Reptilian conspiracy theories don’t usually get a cumbia-punk soundtrack, Son Rompe Pera wrote one anyway. “Reptilio,” the Mexico City band’s lead single from their forthcoming third album on Mixto Records, takes the 1950s B-movie premise wholesale: shadowy figures in government, cold eyes behind human masks, the nagging suspicion that the people in charge are operating on entirely different instincts to the rest of us. Co-bandleader Mongo puts it plainly: “People always say I believe way too much in conspiracy theories, aliens, the Illuminati, and all that. But it’s a bit strange that as we grow up, a lot of those things that everyone used to laugh off as fake are … proving to be real.” The song, he says, is asking those questions directly: “Are our leaders really reptiles in disguise? Haha, well, sometimes they act like that, but we’ll probably never know. But maybe our kids will find out the truth.”

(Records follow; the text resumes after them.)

Relaxed structures from a DFT study of Mg on Ga's site in GaN (P63mc)

They can include metastable forms and reference structures, such as a clean host or a free molecule. Learned potentials proposed many of the starting structures, and made any amorphous part.

A periodic cell (Ga35MgN36, charge -1), relaxed in DD-RSH-CAM:
72
Lattice="9.5516 0 0 4.7758 8.2719 0 0 0 10.3689" pbc="T T T"
N 4.779 4.597 1.947
N 9.554 7.353 1.944
N 12.736 7.353 1.95
N 3.186 1.838 1.95
N 6.369 1.838 1.95
N 9.554 1.839 2.021
N 7.962 4.597 1.95
N 11.145 4.596 1.951
N 6.371 7.354 1.95
Ga 1.579 0.929 2.589
Ga 4.777 0.921 2.579
Ga 7.976 0.929 2.588
Ga 3.184 3.676 2.579
Ga 6.373 3.676 2.579
Ga 9.553 3.661 2.59
Ga 4.778 6.439 2.579
Ga 7.961 6.434 2.58
Ga 11.146 6.433 2.58
N 4.782 0.921 4.536
N 3.191 3.681 4.536
N 6.372 3.68 4.536
N 4.782 6.436 4.536
N 7.967 6.438 4.537
N 11.148 6.439 4.537
N 1.604 0.92 4.553
N 7.959 0.919 4.551
N 9.558 3.687 4.554
Ga 3.191 1.842 5.18
Ga 6.372 1.842 5.18
Ga 9.557 1.842 5.184
Ga 4.782 4.599 5.179
Ga 7.965 4.601 5.18
Ga 11.15 4.601 5.18
Ga 6.374 7.356 5.18
Ga 9.557 7.357 5.181
Ga 12.74 7.356 5.18
N 3.192 1.843 7.125
N 6.364 1.843 7.125
N 9.553 1.838 7.137
N 4.778 4.596 7.131
N 7.957 4.598 7.126
N 11.152 4.599 7.125
N 6.369 7.348 7.125
N 12.738 7.346 7.125
N 9.554 7.353 7.134
Ga 1.601 0.917 7.787
Ga 4.778 0.923 7.779
Ga 7.954 0.915 7.786
Ga 3.184 3.676 7.776
Ga 6.372 3.677 7.775
Ga 9.555 3.685 7.788
Ga 4.778 6.436 7.775
Ga 7.959 6.433 7.779
Ga 11.148 6.433 7.78
N 1.663 0.889 9.699
N 4.782 0.926 9.726
N 7.903 0.888 9.699
N 3.193 3.683 9.727
N 6.374 3.682 9.727
N 9.56 3.755 9.7
N 4.782 6.438 9.727
N 7.965 6.437 9.726
N 11.152 6.437 9.727
Ga 3.182 1.831 10.356
Ga 6.383 1.83 10.356
Mg 9.557 1.842 10.351
Ga 4.783 4.601 10.36
Ga 7.982 4.6 10.356
Ga 11.135 4.599 10.356
Ga 6.381 7.372 10.356
Ga 9.558 7.357 10.353
Ga 12.735 7.372 10.356

A periodic cell (Ga35MgN36, net moment 1 μB), relaxed in DD-RSH-CAM:
72
Lattice="9.5516 0 0 4.7758 8.2719 0 0 0 10.3689" pbc="T T T"
N 3.194 1.843 1.941
N 6.364 1.845 1.942
N 4.776 4.595 1.946
N 7.956 4.599 1.945
N 11.153 4.601 1.942
N 6.369 7.347 1.943
N 12.74 7.347 1.943
N 9.553 7.353 1.938
N 9.553 1.841 2.148
Ga 1.658 0.886 2.594
Ga 4.78 0.918 2.578
Ga 7.9 0.886 2.6
Ga 3.187 3.679 2.582
Ga 6.366 3.681 2.582
Ga 9.555 3.748 2.601
Ga 4.779 6.43 2.582
Ga 7.964 6.436 2.579
Ga 11.144 6.437 2.578
N 1.597 0.925 4.545
N 4.782 0.923 4.532
N 3.193 3.684 4.535
N 6.373 3.684 4.536
N 4.783 6.438 4.535
N 7.968 6.441 4.533
N 11.15 6.441 4.532
N 7.968 0.926 4.55
N 9.558 3.683 4.55
Ga 6.366 1.849 5.18
Ga 9.559 1.846 5.202
Ga 3.198 1.85 5.177
Ga 4.783 4.601 5.182
Ga 7.958 4.606 5.182
Ga 11.159 4.606 5.179
Ga 6.373 7.348 5.179
Ga 12.742 7.348 5.179
Ga 9.559 7.359 5.176
N 3.187 1.841 7.122
N 6.367 1.839 7.125
N 4.779 4.597 7.133
N 7.958 4.598 7.126
N 11.147 4.596 7.124
N 6.37 7.349 7.123
N 9.554 7.353 7.127
N 12.736 7.352 7.123
N 9.554 1.838 7.152
Ga 1.607 0.912 7.785
Ga 4.777 0.92 7.769
Ga 7.95 0.913 7.786
Ga 3.185 3.677 7.771
Ga 6.372 3.675 7.771
Ga 9.553 3.69 7.786
Ga 4.777 6.438 7.77
Ga 7.963 6.435 7.772
Ga 11.145 6.433 7.77
N 1.667 0.884 9.715
N 4.783 0.924 9.718
N 7.9 0.885 9.718
N 3.194 3.683 9.724
N 6.373 3.682 9.724
N 9.558 3.756 9.719
N 4.782 6.438 9.723
N 7.966 6.436 9.72
N 11.15 6.437 9.719
Mg 9.558 1.837 10.25
Ga 3.194 1.834 10.343
Ga 6.37 1.835 10.345
Ga 7.971 4.606 10.347
Ga 11.144 4.606 10.346
Ga 6.384 7.357 10.345
Ga 9.557 7.357 10.345
Ga 12.731 7.356 10.346
Ga 4.783 4.601 10.356

A periodic cell (Ga35MgN36, charge +1), relaxed in DD-RSH-CAM:
72
Lattice="9.5516 0 0 4.7758 8.2719 0 0 0 10.3689" pbc="T T T"
Ga 6.468 1.919 0.187
Ga 12.853 7.4 0.187
N 8.308 1.121 0.323
N 9.204 1.636 1.676
N 3.079 1.808 1.92
N 11.067 4.519 1.92
N 4.719 4.562 1.941
N 7.88 4.583 1.923
N 6.317 7.288 1.922
N 9.511 7.329 1.946
N 6.232 1.835 2.101
N 12.666 7.237 2.101
Ga 1.494 0.836 2.469
Ga 9.432 3.631 2.469
Ga 4.657 0.882 2.613
Ga 3.127 3.643 2.57
Ga 6.298 3.683 2.62
Ga 11.052 6.349 2.612
Ga 4.747 6.37 2.619
Ga 7.926 6.414 2.573
Ga 7.769 0.808 2.687
N 1.543 0.91 4.449
N 9.518 3.641 4.451
N 3.167 3.668 4.523
N 7.946 6.427 4.524
N 4.727 0.893 4.556
N 7.924 0.9 4.634
N 6.339 3.688 4.559
N 4.771 6.405 4.558
N 11.095 6.407 4.555
Ga 3.149 1.833 5.148
Ga 9.564 1.846 5.131
Ga 6.292 1.858 5.144
Ga 11.121 4.57 5.148
Ga 12.713 7.278 5.144
Ga 4.752 4.582 5.209
Ga 7.941 4.593 5.154
Ga 6.355 7.34 5.153
Ga 9.525 7.339 5.204
N 3.229 1.85 7.098
N 6.377 1.863 7.126
N 7.959 4.61 7.099
N 11.178 4.627 7.098
N 6.38 7.345 7.098
N 12.761 7.348 7.125
N 9.608 1.871 7.151
N 4.79 4.603 7.156
N 9.578 7.367 7.156
Ga 7.99 0.936 7.332
Ga 1.686 0.888 7.738
Ga 9.572 3.773 7.738
Ga 4.809 0.93 7.799
Ga 3.195 3.682 7.763
Ga 6.389 3.695 7.79
Ga 4.802 6.443 7.789
Ga 7.979 6.445 7.767
Ga 11.17 6.456 7.8
N 1.83 0.864 9.638
N 9.622 3.913 9.638
N 3.222 3.699 9.717
N 6.42 3.687 9.743
N 4.81 6.474 9.742
N 8.015 6.466 9.712
N 4.959 0.965 9.756
N 11.273 6.568 9.757
Mg 9.882 2.03 10.072
Ga 3.3 1.846 10.337
Ga 8.003 4.641 10.334
Ga 11.208 4.693 10.338
Ga 6.427 7.369 10.333
Ga 4.808 4.615 10.358
Ga 9.605 7.384 10.362

Relaxed surfaces of LaLuB2O6 (P21/m)

Miller indices refer to the conventional cell with roughly a = 7.7 Å, b = 5.0 Å, c = 6.2 Å, beta = 106.0°. A slab's termination, or an adsorbate's site, needn't be the most stable one. Unless it was free, the lattice is the bulk crystal's, which may come from another functional.

A (210) slab (16 B, 8 La, 8 Lu and 48 O atoms), relaxed in r2SCAN with the first 40 atoms held:
80
Lattice="6.2738 0 0 -2.0662 12.5685 0 0 0 26.2626" pbc="T T F"
O 1.535 11.418 10.781
O 2.054 6.671 10.922
O 4.422 9.765 10.855
O 4.295 3.601 11.025
O 1.927 0.506 11.092
B 0.463 11.901 11.466
O 0.095 2.565 11.593
B 1.311 5.734 11.632
Lu 4.093 5.746 11.649
La 0.623 8.825 11.559
Lu 2.256 2.607 11.653
B 5.038 2.619 11.67
O -0.019 5.788 11.708
La 3.66 12.097 11.743
B 3.819 9.02 11.835
O 4.422 7.847 12.209
O 2.054 4.751 12.277
O 4.295 1.682 12.38
O -0.139 11.157 12.447
O 2.748 9.504 12.52
O 1.535 7.224 13.742
O 4.422 5.571 13.816
O 2.054 2.477 13.883
O 2.228 11.976 13.986
O -0.139 8.881 14.053
B 0.463 7.708 14.427
La 0.623 4.631 14.52
B 1.311 1.541 14.593
Lu 4.093 1.553 14.61
O 4.302 10.94 14.554
Lu 0.189 10.982 14.614
B 2.971 10.994 14.631
O -0.019 1.595 14.669
La 3.66 7.903 14.704
B 3.819 4.827 14.797
O 2.054 0.558 15.238
O 4.422 3.653 15.17
O 2.228 10.057 15.341
O -0.139 6.963 15.408
O 2.748 5.31 15.481
O 0.359 1.351 7.945
O 3.712 3.434 7.87
O 2.146 10.905 7.926
O 4.048 7.844 8.123
O 1.684 4.714 8.283
B 2.543 3.649 8.514
B 1.252 10.047 8.526
O -0.088 10.316 8.484
O -0.004 6.965 8.594
La 2.574 0.334 8.719
B 4.935 6.916 8.688
Lu 4.007 9.955 8.724
B 5.891 0.653 8.841
Lu 2.123 6.784 8.761
La -0.544 3.544 8.896
O 1.816 9.006 9.29
O 4.764 1.186 9.421
O 4.278 5.914 9.416
O -1.94 12.044 9.368
O 2.079 2.743 9.477
O 4.27 1.416 16.785
O 1.585 2.973 16.841
O 0.005 10.813 16.847
O -0.052 4.684 16.895
O 2.466 7.722 16.972
La 0.619 0.615 17.367
B 0.457 3.506 17.421
La 3.775 3.825 17.544
Lu 0.276 6.772 17.538
Lu 2.159 9.944 17.502
B -0.653 9.812 17.575
B 3.806 0.511 17.749
B 3.031 6.681 17.737
O 4.287 9.763 17.669
O 4.37 6.412 17.778
O 2.599 12.014 17.98
O 0.234 8.883 18.139
O -0.284 2.808 18.317
O 2.137 5.823 18.337
O 2.636 0.725 18.393

A (100) slab (8 B, 4 La, 4 Lu and 24 O atoms), relaxed in r2SCAN with the first 20 atoms held:
40
Lattice="5.1334 0 0 0 6.2738 0 0 0 30.4566" pbc="T T F"
O 0.109 2.054 12.447
O 2.458 2.054 12.447
B 1.283 1.311 12.486
Lu 1.283 4.093 12.507
O 1.283 6.254 12.58
La 3.85 0.623 14.209
O 2.676 4.422 14.177
O 5.024 4.422 14.177
B 3.85 3.819 14.548
O 1.283 1.535 15.07
O 3.85 2.748 15.387
B 1.283 0.463 15.908
La 1.283 3.66 16.247
O 0.109 6.135 16.28
O 2.457 6.135 16.28
Lu 3.85 0.189 17.95
O 3.85 4.302 17.877
O 2.675 2.228 18.01
O 5.025 2.228 18.01
B 3.85 2.971 17.97
O 1.283 4.122 8.379
B 1.283 2.817 8.775
O 0.15 2.061 9.04
O 2.417 2.061 9.04
La 1.283 6.094 9.423
O 3.85 0.136 10.376
Lu 3.85 2.364 10.567
B 3.85 5.112 10.741
O 2.688 4.397 10.854
O 5.012 4.397 10.854
O 0.122 6.159 19.603
O 2.445 6.159 19.603
B 1.283 5.445 19.716
Lu 1.283 1.919 19.89
O 1.283 4.147 20.081
La 3.85 4.463 21.034
O 2.717 2.222 21.417
O 4.983 2.222 21.417
B 3.85 1.465 21.682
O 3.85 0.161 22.077

A (10-1) slab (8 B, 4 La, 4 Lu and 24 O atoms), relaxed in r2SCAN with the first 16 atoms held:
40
Lattice="5.1334 0 0 0 8.3824 0 0 0 27.5714" pbc="T T F"
Lu 1.283 1.374 11.414
B 1.283 5.487 11.993
O 2.675 2.784 12.465
O 5.025 2.784 12.465
La 3.85 6.877 12.984
B 3.85 2.445 13.127
O 1.283 0.226 13.246
O 1.283 5.675 13.341
O 3.85 4.792 14.231
O 3.85 1.858 14.325
B 1.283 8.022 14.444
La 1.283 3.59 14.587
O 0.109 7.683 15.107
O 2.458 7.683 15.107
B 3.85 4.979 15.579
Lu 3.85 0.71 16.158
O 1.283 4.473 8.736
O 3.85 7.113 8.997
B 1.283 3.244 9.332
La 1.283 6.619 9.299
O 0.14 2.606 9.753
O 2.427 2.606 9.753
B 3.85 7.884 10.116
Lu 3.85 3.776 10.786
O 2.676 8.177 10.785
O 5.024 8.177 10.785
O 0.096 5.482 11.297
O 2.47 5.482 11.297
O 2.663 4.985 16.274
O 5.037 4.985 16.274
O 0.11 2.289 16.787
O 2.457 2.289 16.787
Lu 1.283 6.691 16.786
B 1.283 2.583 17.455
O 2.707 7.861 17.818
O 4.994 7.861 17.818
B 3.85 7.222 18.239
La 3.85 3.847 18.272
O 1.283 3.353 18.574
O 3.85 5.994 18.836

Relaxed structures: P4/nmm LaCuOSe(102) on F-43m InP(110)

1 cell of LaCuOSe(102) on 2 of InP(110), with [010] along [1-10]; the film is strained by +3.0% and −1.2% in the plane and −0.6% along its normal. The learned potential PET-MAD placed the film on the substrate, for up to three pairs of terminations. DFT then relaxed up to 6 Å on each side of the interface, with the rest of the substrate held and the rest of the film rigid, and the same atoms of each slab alone.

The interface (14 Cu, 22 In, 14 La, 14 O, 22 P and 14 Se atoms), relaxed in r2SCAN+rVV10:
100
Lattice="4.162 0 0 0 11.772 0 0 0 56" pbc="T T F"
P 2.079 4.235 6.943
P 2.079 10.121 6.943
In 4.16 5.468 7.604
In 4.16 11.354 7.604
In 2.084 2.93 9.163
In 2.084 8.816 9.163
P 0.002 1.466 9.263
P 0.002 7.352 9.263
P 2.082 4.383 11.297
P 2.082 10.269 11.297
In 0.002 5.865 11.357
In 0.002 11.752 11.357
P 0 1.472 13.403
In 2.081 2.943 13.403
P 0 7.358 13.403
In 2.081 8.829 13.403
In 0 0 15.484
P 2.081 4.415 15.484
In 0 5.886 15.484
P 2.081 10.3 15.484
P 0 1.472 17.565
In 2.081 2.943 17.565
P 0 7.358 17.565
In 2.081 8.829 17.565
In 0 0 19.646
P 2.081 4.415 19.646
In 0 5.886 19.646
P 2.081 10.3 19.646
P 0 1.472 21.727
In 2.081 2.943 21.727
P 0 7.358 21.727
In 2.081 8.829 21.727
In 4.16 0.032 23.823
P 2.08 4.358 23.84
In 4.161 5.843 23.79
P 2.079 10.349 23.776
P 4.159 7.419 25.786
In 2.078 8.851 25.817
P 4.158 1.44 25.989
In 2.077 2.944 25.996
In 4.154 5.811 27.727
In 4.159 11.484 27.85
P 2.073 4.429 28.013
P 2.078 9.985 28.083
O 4.152 6.627 29.797
Cu 4.146 0.892 30.464
Se 4.154 3.238 30.57
La 4.151 8.879 30.564
La 2.071 5.686 30.742
Se 2.065 11.618 31.036
O 2.07 7.971 31.349
Cu 2.073 2.32 31.646
O 4.15 9.35 32.877
Cu 4.15 3.446 32.999
Se 4.149 5.906 33.4
La 4.149 11.622 33.631
La 2.069 8.475 33.715
Se 2.069 2.436 34.086
Cu 2.068 4.901 34.429
O 2.068 10.708 34.428
O 4.15 0.321 35.924
Cu 4.15 6.213 35.924
Se 4.149 8.645 36.408
La 4.151 2.573 36.56
La 2.068 11.22 36.746
Se 2.068 5.154 36.903
O 2.07 1.704 37.381
Cu 2.068 7.588 37.386
O 4.15 3.033 38.876
Cu 4.15 8.925 38.876
Se 4.149 11.356 39.36
La 4.151 5.285 39.512
La 2.068 2.16 39.698
Se 2.068 7.865 39.855
O 2.07 4.415 40.333
Cu 2.068 10.299 40.338
O 4.15 5.744 41.828
Cu 4.15 11.636 41.828
Se 4.149 2.296 42.312
La 4.151 7.996 42.464
La 2.068 4.871 42.65
Se 2.068 10.577 42.806
Cu 2.068 1.239 43.29
O 2.07 7.127 43.285
Cu 4.157 2.658 44.791
O 4.15 8.522 44.764
Se 4.152 5.082 45.245
La 4.15 10.799 45.333
La 2.067 7.641 45.576
Se 2.074 1.614 45.738
O 2.069 9.937 46.178
Cu 2.074 4.063 46.299
Cu 4.147 5.277 47.711
O 4.15 11.274 47.68
La 4.143 1.745 48.366
Se 4.146 7.83 48.377
La 2.066 10.429 48.42
Cu 2.066 6.602 48.611
Se 2.062 4.22 48.754
O 2.071 0.857 49.081

The strained slab of P4/nmm LaCuOSe(102) alone (14 Cu, 14 La, 14 O and 14 Se atoms), relaxed in r2SCAN+rVV10:
56
Lattice="4.162 0 0 0 11.772 0 0 0 32" pbc="T T F"
O 4.149 6.638 6.487
Se 4.148 3.25 6.819
Cu 4.149 0.88 7.001
La 2.067 5.736 7.21
La 4.149 8.835 7.165
Se 2.068 11.432 7.228
Cu 2.068 2.226 7.883
O 2.067 7.98 7.892
Cu 4.152 3.431 9.261
O 4.149 9.311 9.409
Se 4.149 5.885 9.855
La 4.149 11.62 10.011
La 2.068 8.447 10.251
Se 2.07 2.413 10.359
Cu 2.068 4.834 10.807
O 2.068 10.73 10.833
O 4.149 0.352 12.314
Cu 4.15 6.244 12.315
Se 4.149 8.676 12.798
La 4.151 2.604 12.95
La 2.067 11.251 13.136
Se 2.068 5.185 13.293
O 2.069 1.735 13.771
Cu 2.068 7.619 13.776
O 4.149 3.064 15.266
Cu 4.15 8.956 15.267
Se 4.149 11.387 15.75
La 4.151 5.316 15.902
La 2.067 2.191 16.088
Se 2.068 7.896 16.245
O 2.069 4.447 16.723
Cu 2.068 10.33 16.728
O 4.149 5.775 18.218
Cu 4.15 11.667 18.218
Se 4.149 2.327 18.702
La 4.151 8.027 18.854
La 2.067 4.902 19.04
Se 2.068 10.608 19.197
Cu 2.068 1.27 19.68
O 2.069 7.158 19.675
Cu 4.157 2.689 21.181
O 4.149 8.553 21.154
Se 4.151 5.113 21.635
La 4.149 10.83 21.724
La 2.067 7.672 21.966
Se 2.073 1.645 22.128
O 2.068 9.967 22.568
Cu 2.073 4.094 22.689
Cu 4.146 5.308 24.101
O 4.149 11.305 24.07
La 4.143 1.776 24.756
Se 4.145 7.861 24.767
La 2.066 10.46 24.81
Cu 2.066 6.633 25.001
Se 2.062 4.251 25.144
O 2.071 0.887 25.471

Relaxed structures: ZnTe

Biaxial strain was applied to ZnTe in the (11-20) plane. Positive strain is tensile. The atoms and the rest of the lattice relaxed, so that the only stress is the imposed one.

ZnTe (P6422), relaxed in HSE06 (VASP):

The track was recorded at Adrian Quesada‘s Electric Deluxe Recorders in Austin, a studio whose analogue warmth has shaped some of the most distinctive Latin-rooted records to come out of Texas in recent years. Quesada, Grammy-winning producer and co-founder of Black Pumas, brings exactly the kind of cross-border fluency the band were looking for: someone who understood the Mexican musical story but could also hold the wider range of influences Son Rompe Pera have accumulated across nearly a decade of relentless touring. The marimba sits at the centre of the arrangement as always, the brothers Kacho and Mongo Gama‘s inherited instrument given here a sci-fi edge, its wooden tones cutting through a punk-driven groove that carries the paranoia of the lyric in the rhythm itself.
The forthcoming album features collaborations with LA crooner Trish Toledo, Bogotá salsa dura outfit La Pambelé, Zac Sokolow of La Lom, and Spike Slawson of The Gimme Gimmes. The Reptilio Tour is underway now, running through the US East Coast and Southern California before a European run this summer.